Bloomberg’s Ian King and Dina Bass first reported the story, writing, “Microsoft Corp. (MSFT) has sold about 1.5 million Surface devices, people with knowledge of the company’s sales said, a slow start in its bid to crack the fast-growing tablet market to make up for slumping personal-computer demand. Microsoft has sold little more than a million of the Surface RT version and about 400,000 Surface Pros since their debuts, according to three people, who asked not to be named because sales haven’t yet been made public. The company had ordered about 3 million Surface RTs, they said. Brent Thill, an analyst at UBS AG, had initially projected that Microsoft would sell 2 million Surface RT devices in the December quarter alone. The poor reception for Surface, unveiled last year, adds to challenges facing Microsoft’s Windows unit, which brings in a quarter of the company’s revenue.”

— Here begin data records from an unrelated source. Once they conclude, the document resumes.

Values estimated by a neural network.

[ML-r2SCAN with HSE06 band edges] CdGeAsP in I2₁2₁2₁, O_As, growth conditions giving the lowest defect formation energy (remark: further charges may be stable): formation energy with Fermi level in mid gap = 1.95 eV
[an ML model of the study of a defect (r2SCAN+rVV10, against HSE06's band edges)] ordered In₀.₇₅Al₀.₂₅As in P4̄3m, Hᵢ (remark: further charges may be stable): defect's formation energy in mid-gap, under the growth that favours it = 1.75 eV
[an ML model of the study of a defect (r2SCAN, against HSE06's band edges)] Mo₃Zn₂O₈ in P6₃mc, Sn_Mo (remark: further charges may be stable): defect's formation energy in mid-gap, under the growth that favours it = 2.19 eV
[ML-r2SCAN+rVV10 with HSE06 band edges] TiAg₂SrS₄ in I222, Va_S, growth conditions giving the lowest defect formation energy (remark: further charges may be stable): formation energy with Fermi level in mid gap = 1.92 eV
[ML-r2SCAN with HSE06 band edges] C₂₆H₂₀N₂O₈ in P1̄, Va_O, growth conditions giving the lowest defect formation energy (remark: further charges may be stable): formation energy with Fermi level in mid gap = 0.75 eV
[an ML model of the study of a defect (r2SCAN+rVV10, against HSE06's band edges)] Ga7Te10 in R32, F on Te's site (remark: further charges may be stable): defect's formation energy in mid-gap, under the growth that favours it = 1.47 eV
[an ML model of the study of a defect (r2SCAN+rVV10, against HSE06's band edges)] Te in P3121, interstitial H (remark: further charges may be stable): defect's formation energy in mid-gap, under the growth that favours it = 1.69 eV
[ML-r2SCAN with HSE06 band edges] ordered In₀.₂₅Al₀.₇₅As in P4̄3m, Sn_In, growth conditions giving the lowest defect formation energy (remark: further charges may be stable): formation energy with Fermi level in mid gap = 0.10 eV
[ML-r2SCAN with HSE06 band edges] MgO, Li_Mg, growth conditions giving the lowest defect formation energy (remark: further charges may be stable): formation energy with Fermi level in mid gap = -0.83 eV
[ML-r2SCAN+rVV10 with HSE06 band edges] beta-ThCl₄, La_Th, growth conditions giving the lowest defect formation energy (remark: further charges may be stable): formation energy with Fermi level in mid gap = 0.08 eV
[ML-r2SCAN+rVV10 with HSE06 band edges] UTl₂S₃ in P2₁/m, U_Tl, growth conditions giving the lowest defect formation energy (remark: further charges may be stable): formation energy with Fermi level in mid gap = 1.22 eV
[ML-r2SCAN+rVV10 with HSE06 band edges] Li2Tl2ThS4 in C2/m, Zn on Tl's site, in the growth that favours it most (remark: further charges may be stable): formation energy with Fermi level in mid gap = 1.10 eV
[ML-r2SCAN with HSE06 band edges] CeO₂ in Fm3̄m, Cl_O, growth conditions giving the lowest defect formation energy (remark: further charges may be stable): formation energy with Fermi level in mid gap = 1.50 eV
[ML-r2SCAN with HSE06 band edges] TaTlS₃ in Pnma, Pt_Tl, growth conditions giving the lowest defect formation energy (remark: further charges may be stable): formation energy with Fermi level in mid gap = 1.16 eV
[ML-r2SCAN with HSE06 band edges] PtSi₃O₈ in P3₂21, Oᵢ, growth conditions giving the lowest defect formation energy (remark: further charges may be stable): formation energy with Fermi level in mid gap = 2.62 eV
[ML-r2SCAN with HSE06 band edges] SnZnP₂ in I4̄2d, Al_Sn, growth conditions giving the lowest defect formation energy (remark: further charges may be stable): formation energy with Fermi level in mid gap = -0.03 eV
[ML-r2SCAN with HSE06 band edges] ferroelectric orthorhombic HfO₂, Hfᵢ, growth conditions giving the lowest defect formation energy (remark: further charges may be stable): formation energy with Fermi level in mid gap = 2.64 eV
[ML-r2SCAN with HSE06 band edges] ZnMgNa₂P₂ in P6̄m2, vanadium substitutional on P, growth conditions giving the lowest defect formation energy (remark: further charges may be stable): formation energy with Fermi level in mid gap = 2.51 eV
[ML-r2SCAN+rVV10 with HSE06 band edges] SnIn₂MgAs₄ in I4̄2m, Se_As, growth conditions giving the lowest defect formation energy (remark: further charges may be stable): formation energy with Fermi level in mid gap = 0.49 eV
[ML-r2SCAN with HSE06 band edges] AsInO₃ in Pna2₁, Oᵢ, growth conditions giving the lowest defect formation energy (remark: further charges may be stable): formation energy with Fermi level in mid gap = 1.63 eV
[ML-r2SCAN+rVV10 with HSE06 band edges] Te2MoO7 in Pmn21, interstitial O, in the growth that favours it most (remark: further charges may be stable): formation energy with Fermi level in mid gap = 2.03 eV
[ML-r2SCAN+rVV10 with HSE06 band edges] MgCa₂As₂ in Cmc2₁, Li_Ca, growth conditions giving the lowest defect formation energy (remark: further charges may be stable): formation energy with Fermi level in mid gap = 0.56 eV
[ML-r2SCAN with HSE06 band edges] orthorhombic SnCaO₃, Er_Ca, growth conditions giving the lowest defect formation energy (remark: further charges may be stable): formation energy with Fermi level in mid gap = -1.12 eV
[an ML model of the study of a defect (r2SCAN, against HSE06's band edges, with one trapped carrier's self-interaction removed)] NbLuO₄ in P2/c, Zr_Nb (remark: further charges may be stable): defect's formation energy in mid-gap, under the growth that favours it = -0.23 eV
[ML-r2SCAN+rVV10 with HSE06 band edges] BiSbSe₃ in Pnma, Be_Bi, growth conditions giving the lowest defect formation energy (remark: further charges may be stable): formation energy with Fermi level in mid gap = 0.89 eV
[ML-r2SCAN+rVV10 with HSE06 band edges] TlSbS₂ in R3̄, Va_Sb, growth conditions giving the lowest defect formation energy (remark: further charges may be stable): formation energy with Fermi level in mid gap = 0.54 eV
[ML-r2SCAN+rVV10 with HSE06 band edges] Mg₄RaBa₃Ge₂Se₄ in C2, Va_Ba, growth conditions giving the lowest defect formation energy (remark: further charges may be stable): formation energy with Fermi level in mid gap = 1.49 eV
[ML-r2SCAN+rVV10 with HSE06 band edges] CaHgMg₂Te₄ in I4̄2m, Va_Hg, growth conditions giving the lowest defect formation energy (remark: further charges may be stable): formation energy with Fermi level in mid gap = 1.65 eV
[ML-r2SCAN with HSE06 band edges] MgZn2S3 in Imm2, F on S's site, in the growth that favours it most (remark: further charges may be stable): formation energy with Fermi level in mid gap = 1.19 eV
[ML-r2SCAN with HSE06 band edges] Ca₅Sr₂Ba₃Si₅ in Pm, La_Ca, growth conditions giving the lowest defect formation energy (remark: further charges may be stable): formation energy with Fermi level in mid gap = -0.11 eV
[ML-r2SCAN with HSE06 band edges] CdAg₂SiTeSe₃ in Cm, Va_Ag, growth conditions giving the lowest defect formation energy (remark: further charges may be stable): formation energy with Fermi level in mid gap = 0.01 eV
[ML-r2SCAN with HSE06 band edges] SnBeF₆ in R3̄, Pr_Sn, growth conditions giving the lowest defect formation energy (remark: further charges may be stable): formation energy with Fermi level in mid gap = 1.64 eV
BaB<sub>2</sub>Se<sub>4</sub> [Cc], substitutional Pr impurity at the Ba site by ML-HSE06 hybrid DFT (remark: further charges may be stable; 4f levels left out) => charge-state transition level (-1/0) referenced to the VBM 2.48 eV
titanium containing dissolved gallium at 600 kelvin by ML-r2SCAN meta-GGA => intergranular segregation free energy -0.25 eV
Sc<sub>4</sub>C<sub>3</sub>N [C2/m] by ML-r²SCAN+rVV10 => shear modulus 118 GPa
TiSe<sub>2</sub>–monolayer Sb<sub>2</sub>Te<sub>3</sub> interface by ML-r²SCAN+rVV10 => unrelaxed separation energy per unit area 0.27 J/m²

But CNET’s Brooke Crothers offered a different take on the story, writing, “That’s not a bad start for a very pricey tablet — starting at $899 — considering that the Windows 8-based Pro launched only about a month ago. ‘That’s a respectable number and it leads me to believe that Surface Pro will end up outselling Surface RT,’ Bob O’Donnell, an analyst at IDC, said in a phone interview.”

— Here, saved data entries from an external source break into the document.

NPdSnSr2 [C2/m, monoclinic] was studied in ML-DFT-r2SCAN, where its longitudinal sound speed equals 3.78 km/s.
Within ML-DFT-r2SCAN, Si4Ta3 [P-6m2, hexagonal] is found to have a longitudinal sound speed of 5.75 km/s.
Within ML-DFT-r2SCAN, Ge2O4Ti [P-1, triclinic] is found to have a longitudinal sound speed of 4.39 km/s.
CrNaP2S6 [P21/c, monoclinic] was studied in ML-DFT-r2SCAN, where its longitudinal sound speed equals 4.05 km/s.
Within ML-DFT-r2SCAN, In2Sc5Te [I4/mcm, tetragonal] is found to have a longitudinal sound speed of 4.81 km/s.
Within ML-r2SCAN+rVV10, Al2PSb [P-4m2, tetragonal] is found to have a longitudinal sound speed of 6.01 km/s.
La2Rh5Al5 [Pmmm] was studied in ML-DFT-r2SCAN, where its longitudinal sound speed equals 5.52 km/s.
Within ML-DFT-r2SCAN, Co4HfPt [F-43m, cubic] is found to have a longitudinal sound speed of 4.79 km/s.
Ba4Ce3OsAu2 [Cmmm] was studied in ML-DFT-r2SCAN, where its longitudinal sound speed equals 2.30 km/s.
Within ML-r2SCAN+rVV10, Ta2SiO7 [C2/c] is found to have a longitudinal sound speed of 6.21 km/s.
W6CP2 [C2/m] was studied in ML-DFT-r2SCAN, where its longitudinal sound speed equals 5.43 km/s.
Within ML-r2SCAN+U, Mg3(AsO4)2 [P21/c] is found to have a longitudinal sound speed of 6.17 km/s.
Rb4NiTe6Rh3Se2 [P-3m1] was studied in ML-r2SCAN+rVV10, where its longitudinal sound speed equals 3.30 km/s.
Within ML-DFT-r2SCAN, LaSb2 (lanthanum diantimonide) [Cmmm, orthorhombic] is found to have a longitudinal sound speed of 3.76 km/s.
O6Sr2TeZn [C2/m, monoclinic] was studied in ML-DFT-r2SCAN, where its longitudinal sound speed equals 5.66 km/s.
Within ML-DFT-r2SCAN, Al2Cr [P-3m1, trigonal] is found to have a longitudinal sound speed of 7.00 km/s.
Within ML-r2SCAN+U, Ca8LuO9 [P3m1, trigonal] is found to have a longitudinal sound speed of 6.95 km/s.
Within ML-DFT-r2SCAN, C4CoTm2 [Ibam, orthorhombic] is found to have a longitudinal sound speed of 5.47 km/s.
Ag3As2S5Te [C2/m, monoclinic] was studied in ML-r2SCAN+rVV10, where its longitudinal sound speed equals 3.15 km/s.
Within ML-r2SCAN+rVV10, CH4FMgNa3O7P2 [P21/m] is found to have a longitudinal sound speed of 5.78 km/s.
Within ML-DFT-r2SCAN, Ag2GeMnS4 [Pmn21, orthorhombic] is found to have a longitudinal sound speed of 4.31 km/s.
Within ML-DFT-r2SCAN, Cl3MoO6Pr3 [P63/m, hexagonal] is found to have a longitudinal sound speed of 5.39 km/s.
Within ML-DFT-r2SCAN, AuZnGa [P63/mmc] is found to have a longitudinal sound speed of 3.40 km/s.
Rh3Si5Ti2 [P4/mnc, tetragonal] was studied in ML-DFT-r2SCAN, where its longitudinal sound speed equals 6.83 km/s.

Output of a DFT surrogate:

With ML-r2SCAN+rVV10, we obtain for a-Ge0.71Ca0.2Ta0.09O1.845 (remark: a learned potential made the glass) a formation energy per atom of -2.1 eV atom⁻¹.
With ML-r2SCAN+rVV10, we obtain for C9H9NO2 (space group P-1, no. 2) a bulk modulus K of 14 GPa.
Calculations on bilayer MnSe with ML-r2SCAN+rVV10 (remark: this method failed a lab check) yield an ideal work of separation of 0.35 J/m².
Calculations on NbW on amorphous HfO2 with 4.5 O/nm² between them with ML-r²SCAN (remark: a learned potential made the glass) yield an unrelaxed Wad of 3.3 J/m².
Calculations on a-Mg0.93Sr0.07O with an ML model of a learned potential yield a mass density of 3.1 g/cm^3.
With ML-HSE06+SOC, we obtain for the SiGe (Ge fraction 0.1875)–SiGe (Ge fraction 0.09375) heterointerface, coherently strained to (110)-oriented GaAs (remark: this method failed a lab check) a valence band step from Si0.90625Ge0.09375 to Si0.8125Ge0.1875 of 0.1 eV.
Calculations on the (100) surface of BiTeS4 (space group P2/m, no. 10) with ML-r²SCAN yield a fluorine adsorption energy calculated with the r²SCAN functional of 0.6 eV.
Calculations on the (001) surface of Ag2HgSiSe3O (space group Cm, no. 8) with ML-r²SCAN yield a surface energy of 0.2 J/m².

WindowsITPro’s Paul Thurott concurred, adding, “Take heart, Windows 8 fans: PCs based on the beleaguered new Microsoft OS are outselling the supposed competition—Chromebooks running Google’s ChromeOS—by a much wider margin than expected.” He noted that Chromebooks have less than a 1 percent market share and Surface tablets are outselling Chromebooks so far. “It’s time we stop pretending that Google’s ChromeOS—which is just a web browser with a tiny layer of sort-of-Linux OS code wrapped around it—is a viable alternative to Windows. It’s not, especially when you consider that any Windows user can install the Chrome browser for free,” he opined.

But Kevin Parrish with Tom’s Hardware supported those who view the sales figures negatively, commenting, “There certainly seems to be no question that Windows 8 isn’t performing as Microsoft expected. Even its own branded Surface tablets are experiencing a slow adoption rate – so slow that Microsoft isn’t releasing actual numbers.”